When Ansari got married last year, she and her husband lived between the UAE and Pakistan, and for a short while in Los Angeles, before finally settling in Dubai in October. Due to her fame, Ansari often gets recognised in public, and is often contacted by fans on social media. "If I ever put an update on Instagram Stories, I get a lot of messages from fans saying 'we're here, please meet us', or something like that. I generally don't respond to those – but if somebody comes up to me and says 'you're Sana Ansari, can we take a picture with you', then of course I'm open to that."

However, fan reactions can sometimes be unsettling – for example, Ansari has spotted people sneakily filming her while she eats at restaurants. And while she recognises that fame might become problematic if she were more widely-known, Ansari says that so far, she's enjoying it. "It's always fun and amazing when people appreciate your work, and you feel really good about yourself."

The model comes across as down-to-earth and charismatic. "I think it's a lot to do with how my parents raised me," she says. "They never let me get too high on my horse."

While it may all look very glamorous, and jobs from Pakistan-based clients may be more rewarding than UAE assignments, at least in Ansari's case, the highs and lows of the career are similar across the board. Her shoot in Paris began at 5am, and lasted for around 12 hours, with the team moving from location to location. "I changed in the car, which was very uncomfortable. And outside, it was freezing," she recalls.

The resulting images are breath-taking.

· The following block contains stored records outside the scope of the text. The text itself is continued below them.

ML estimates for known or invented materials (not calculations):

Calculations on the (11-2) surface of CaCd4Te5 [Cm] (from the bulk band edges) with ML-r²SCAN+rVV10 yield an ionization energy of 5.6 eV. With ML-HSE06, we obtain for the (120) surface of Zn2HfSnW2O12 [P21212] (from the bulk band edges) an ionization energy of 8.8 eV.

# A fitted model's guesses for materials that may not exist (not calculations)

We ran ML-r²SCAN shifted to the HSE06 gap on PrHP4O12 (space group P21/c) and found that its index of refraction at 589 nm is 1.6.

We ran ML-r²SCAN+rVV10 shifted to the HSE06 gap on tetragonal K$_2$CuI$_4$ (space group P4/mmm, tetragonal) and found that its Δn(589 nm) is 0.7.

When tetragonal Zr$_4$AlGa$_3$ (space group P4/mmm, tetragonal) is calculated with ML-DFT (r2SCAN), the bare Drude plasma energy is 5.0 eV.

We ran ML-r²SCAN+U on a neutral O vacancy defect in monoclinic KLiMnAs2O6 (space group P2_1, no. 4) and found that its vacancy-induced change in total magnetic moment is 0.00 μ_B.

When tetragonal Zn$_2$SnGeP$_4$ (space group I$\bar{4}$, tetragonal) is calculated with ML-DFT (r2SCAN), the average LO phonon energy is 41 meV.

We ran ML-DFT (r2SCAN) on Ba2IrInC (space group P3) and found that its lowest principal unscreened plasma frequency is 2.0 eV.

We ran ML-r²SCAN+rVV10 shifted to the HSE06 gap on orthorhombic CsRb$_3$Sn$_8$Br$_4$Cl$_{16}$ (space group Cmc2$_1$, orthorhombic) and found that its photon energy at which the direct absorption coefficient reaches 10 μm⁻¹ is 3.6 eV.

When SrLaAl4 (space group F-43m) is calculated with ML-DFT (r2SCAN), the R(450 nm) is 59 %.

Neural-network predictions for real and hypothetical materials (not calculations):

formula & space group & method & limiting efficiency of a 0.5-micrometre-thick solar cell based on the direct absorption spectrum [%] \\
\hline
Ga$_{5}$La$_{3}$Ac$_{2}$O$_{15}$ & R$\bar{3}$, #148 & ML-r²SCAN shifted to the HSE06 gap & 0 \\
| Crystal | Symmetry | System | Functional | Result |
|---|---|---|---|---|
| LaH$_{15}$Rh$_{2}$C$_{19}$Se | P-3m1 | - | ML-r2SCAN + SOC | CB spin splitting 0.0 meV |
| Zn0.625Mg0.375S0.9375Te0.0625/GaAs on GaAs(001) | - | - | ML-HSE06 + SOC | predicted bandgap of the second layer 1.32 eV |
| Ge$_{3}$H$_{8}$OSCl$_{2}$ | P-1 | - | ML-r2SCAN + SOC | E$_{g}$ (r2SCAN+SOC) 4.02 eV |
| ZnSiO3 | R-3 | neutral Zn vacancy, Zn-rich | ML-r2SCAN | change in net magnetic moment 1.88 Bohr magnetons |
| Rh$_{3}$V$_{2}$Sc | P4/mmm | - | ML-r2SCAN | Poisson ratio (ν) 0.325 |
| FeNbSbO6 | P42nm | - | ML-r2SCAN+U and HSE06 | maximum g$_{33}$ over all directions 10 mV m/N |
| Zn$_{2}$ScPN$_{4}$ | I-42m | - | ML-r2SCAN | Debye temperature Θ$_{D}$ based on the mean phonon frequency ⟨ω⟩ 856 K |
| Nb3B2 | P4/mbm | - | ML-r2SCAN | ρ$_{0}$ × λ 15.1 ×10⁻¹⁶ Ω m² |
| LuRbO$_{2}$ | R-3m | - | ML-r2SCAN+rVV10 | transverse sound velocity 2.78 km/s |
| CoZnTiO$_{4}$ | Imma | - | ML-r2SCAN+U | energy gain of the FM state over the most stable alternative spin configuration -6 meV per magnetic atom |
| GaMg$_{2}$Si | Amm2 | - | ML-r2SCAN | elastic constant C$_{11}$ 125 GPa |
| BaCa4O5 | C2/m | at 300 K | ML-r2SCAN | frequency at which the normalised accumulated lattice thermal conductivity reaches 50% 67.4 cm-1 |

# Neural-network predictions for materials that may not exist (not first-principles results)

ML-r2SCAN with HSE06 band edges run on PdAs2 on 4H-SiC(0001) (remark: this method failed a lab check) finished: Schottky barrier Φ_n = 1.20 eV
ML-r2SCAN with HSE06 band edges run on Ge (001) with a PdGa5 overlayer (remark: this method failed a lab check) finished: Schottky barrier Φ_n = 0.65 eV
ML-r2SCAN with HSE06 band edges run on GaP (001) with a HfCo2 overlayer (remark: this method failed a lab check) finished: Schottky barrier Φ_n = 1.04 eV
ML-r2SCAN with HSE06 band edges run on Mg2La on H-terminated diamond(110) (remark: this method failed a lab check) finished: Schottky barrier Φ_n = 4.50 eV
ML-r2SCAN with HSE06 band edges run on SiGe (001) with a TaAl3 overlayer (remark: this method failed a lab check) finished: Schottky barrier Φ_n = 0.55 eV
ML-r2SCAN with HSE06 band edges run on Si (111) with a V2C overlayer, with La segregation (remark: this method failed a lab check) finished: Schottky barrier Φ_n = 0.29 eV
ML-r2SCAN with HSE06 band edges run on F-terminated diamond (001) with a GdB2 overlayer (remark: this method failed a lab check; 4f levels left out) finished: Schottky barrier Φ_n = 0.73 eV
ML-r2SCAN with HSE06 band edges run on GaAs (001) with a ZrRh3 overlayer (remark: this method failed a lab check) finished: Schottky barrier Φ_n = 0.57 eV
ML-r2SCAN with HSE06 band edges run on c-BN (110) with a Ti4P3 overlayer (remark: this method failed a lab check) finished: Schottky barrier Φ_n = 3.20 eV
ML-r2SCAN with HSE06 band edges run on 4H-SiC (0001) with a CaBi2 overlayer (remark: this method failed a lab check) finished: Schottky barrier Φ_n = 1.33 eV
ML-r2SCAN with HSE06 band edges run on AlP (001) with a Ti3Sb overlayer (remark: this method failed a lab check) finished: Schottky barrier Φ_n = 0.49 eV
ML-r2SCAN with HSE06 band edges run on VNi2 on diamond(001) (remark: this method failed a lab check) finished: Schottky barrier Φ_n = 4.07 eV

- BAs(110) on top of Ru(10-11), coincidence cell 4: ML-r2SCAN+rVV10 (remark: this method failed a lab check) W_sep 3.5 J m-2
- Tm3Sc3ZnBi2O13 [Cmme]: ML-DFT-r2SCAN ΔEf -3.1 eV/atom
- melt-quenched amorphous Ta2O5–SnO2–WO3 (31.6 mol% Ta2O5, 42.1 mol% SnO2, 26.3 mol% WO3): ML-r2SCAN with HSE06's shift (remark: a learned potential made the glass; this method failed a lab check) predicted Tauc optical gap 4.1 eV
- K2Ba3Mn3SO7F [P-1]: ML-r2SCAN+U ΔEf -2.4 eV/atom
- Tl2AgVCl6 [C2/m]: ML-DFT-HSE06 predicted bandgap 2.7 eV
- Al(111)/Cu2ZnGeS4(001) stack: ML-r2SCAN+rVV10 with HSE06 band edges (remark: this method failed a lab check) barrier height ΦBn 0.5 eV
- La2AgSn3 [Fmmm], (115) surface: ML-DFT-PBEsol WF 3.8 eV
- ordered Ba0.2Ca0.8O [C2/m], (Ba_Ca + Ca_Ba) defect complex, charge: 0: ML-DFT-r2SCAN E_f (close antisite pair) 0.2 eV
- Pr2Zr2O7 [Fd-3m], neutral Pr vacancy, Pr-rich: ML-DFT-r2SCAN defect formation enthalpy ΔHf 13.1 eV
- Ni2RhAl6 [Immm]: ML-DFT-r2SCAN bulk elastic modulus 131 GPa
- Nd2Zn2Sn [P4/mbm], (201) surface: an ML model of the study of adsorption in HSE06+D4 (starting from r2SCAN's structures) O adsorption energy (HSE06+D4) -2.2 eV
- MgV2O2(PO4)2 [P1]: ML-r2SCAN+U rigidity modulus 60 GPa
Neural-network predictions for real and hypothetical materials:

amorphous neptunium-silicon-tellurium (48 at.% Np, 23 at.% Si and 29 at.% Te) by ML-r2SCAN+rVV10 (remark: a learned potential made the glass) -> energy of formation from the elements -0.53 eV/atom
amorphous arsenic-sulfur (55 at.% As and 45 at.% S) by ML-r2SCAN+rVV10 (remark: a learned potential made the glass) -> energy of formation from the elements -0.01 eV/atom
N2 Sc3 Si1(10-10) surface (P6<sub>3</sub>/mmc, hexagonal) by ML-DFT (r2SCAN) -> γ<sub>surf</sub> 1.37 J m-2
CoAl contact to diamond(001) by ML-r2SCAN with HSE06 band edges (remark: this method failed a lab check) -> n-type Schottky barrier height 4.28 eV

Task: estimate the ML-r2SCAN meta-GGA result for LaSc3Cu2 intermetallic in P63/mmc.
Answer: unscreened plasma energy of free electrons 2.82 eV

Neural-network predictions for real and hypothetical materials (not simulated directly)

With ML-r²SCAN, we obtain for the VPd3–Ga2AsSb (001) interface an interface energy of 0.00 J/m².
Calculations on the Ta2AlC–Ga2AsSb (110) interface with ML-r²SCAN yield an interface energy of 0.75 J/m².
With ML-r²SCAN, we obtain for the Lu–Si (110) interface an interface energy of -1.69 J/m².
Calculations on the BePd–ZnO (10-10) interface with ML-r²SCAN yield an interface energy of -0.85 J/m².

Surrogate-model predictions for materials that may not exist (not simulated directly):

We ran ML-r²SCAN+rVV10 shifted to the HSE06 gap on Nd5Ni3Bi5Au2 (space group F-43m) (remark: 4f levels left out) and found that its estimated onset above band gap is 0.373 eV.

When ZrLi3F7 (space group Cm, no. 8) is calculated with ML-r²SCAN shifted to the HSE06 gap, the estimated onset above band gap is 0.129 eV.

We ran ML-r²SCAN+U shifted to the HSE06 gap on PdCu7Fe4F24 (space group C2/c, no. 15) and found that its estimated onset above band gap is 0.065 eV.

We ran ML-r²SCAN shifted to the HSE06 gap on LaSe3H3 (space group P6_3/m, no. 176) and found that its estimated onset above band gap is 0.318 eV.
{"formula": "amorphous Ge-Se-Te-Sb (31 at.% Se, 23 at.% Te and 13 at.% Sb, balance Ge)", "xc": "an ML model of a learned potential", "density [g/cm³]": 5.12}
Estimates, from a fitted model

Columns: ML-estimated mean atomic volume [Å³ per atom]; ML-estimated thermal conductivity k [W/(m K)]
H3C7Br2N3ClF2: 14.50 1.90
Gd6TeI10: 37.7 0.64
Hf4FePd3O12: 11.75 3.80
SrCd1.8Pt0.2Ge2: 23.5 13.9
BaPtF6: 14.43 1.20
Y2HfTe5: 29.1 1.05
Rb2CeBr6: 36.1 0.68
ReIrO4: 10.76 13.3
Dy4NiGa12 (space group Im-3m): 18.30 23.0
Ga17Zr10: 17.72 17.6
Y4Rh3: 22.4 16.0
TcAgS4: 19.56 1.76
BaFeH2F3O2 (space group P-1): 11.92 2.38
Na3Ga2Ta3O12: 12.13 2.66
LuRu3: 16.00 18.6
SrSm2S4: 24.5 1.66
C2FeNF3: 14.09 2.21
TaCl3O24: 15.60 1.83
K2CuSi2O6: 14.60 3.21
NaZr2Se6: 24.5 1.92
Zn4Si: 15.72 42.2
Rb2HfSi3O9: 14.73 2.10
Cs2TaAsO6: 18.60 1.44
KNaLaPO5: 14.33 1.62
Te0.8Se0.2O3 (space group R-3c): 11.62 12.2
Zn0.11Co2.89O4: 9.35 10.6
KMg10AsNb2: 22.9 12.6
Li2ZnSiS4: 19.34 3.76
K2HgS2O: 25.7 0.80
CoH24C19Se2N10: 10.75 2.77
FeCl3O12: 13.76 2.82
Ba2SrSi2S2Se5: 28.3 0.76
Estimates, from a fitted model

# ML-estimated electrical resistivity ρ [μΩ cm]
Au1 Sn1 Zr1 | 82
Cu6Ge5 | 20.5
LaSnPd3 [P4mm] | 64
Zr2Nb4Co4Si7C2 | 84
Dy₀.₀₄Sm₀.₉₆ | 118
Hf4 O1 Pd2 | 282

In one, she wears a floral embroidered lehenga, or long skirt, with a bronze halter choli, or cropped blouse, in front of the Eiffel tower. Another shows the model robed in a rich red and mustard outfit on a fairground carousel, and dressed in an ethereal off-white ensemble, by the Louvre.

"Since I started working in Dubai, I've cut down my modelling a lot, because it's very difficult for me to take days off and travel for shoots," she says. But Ansari hopes to keep it up part-time – with perks such as magazine covers and weekends in Paris, who wouldn't?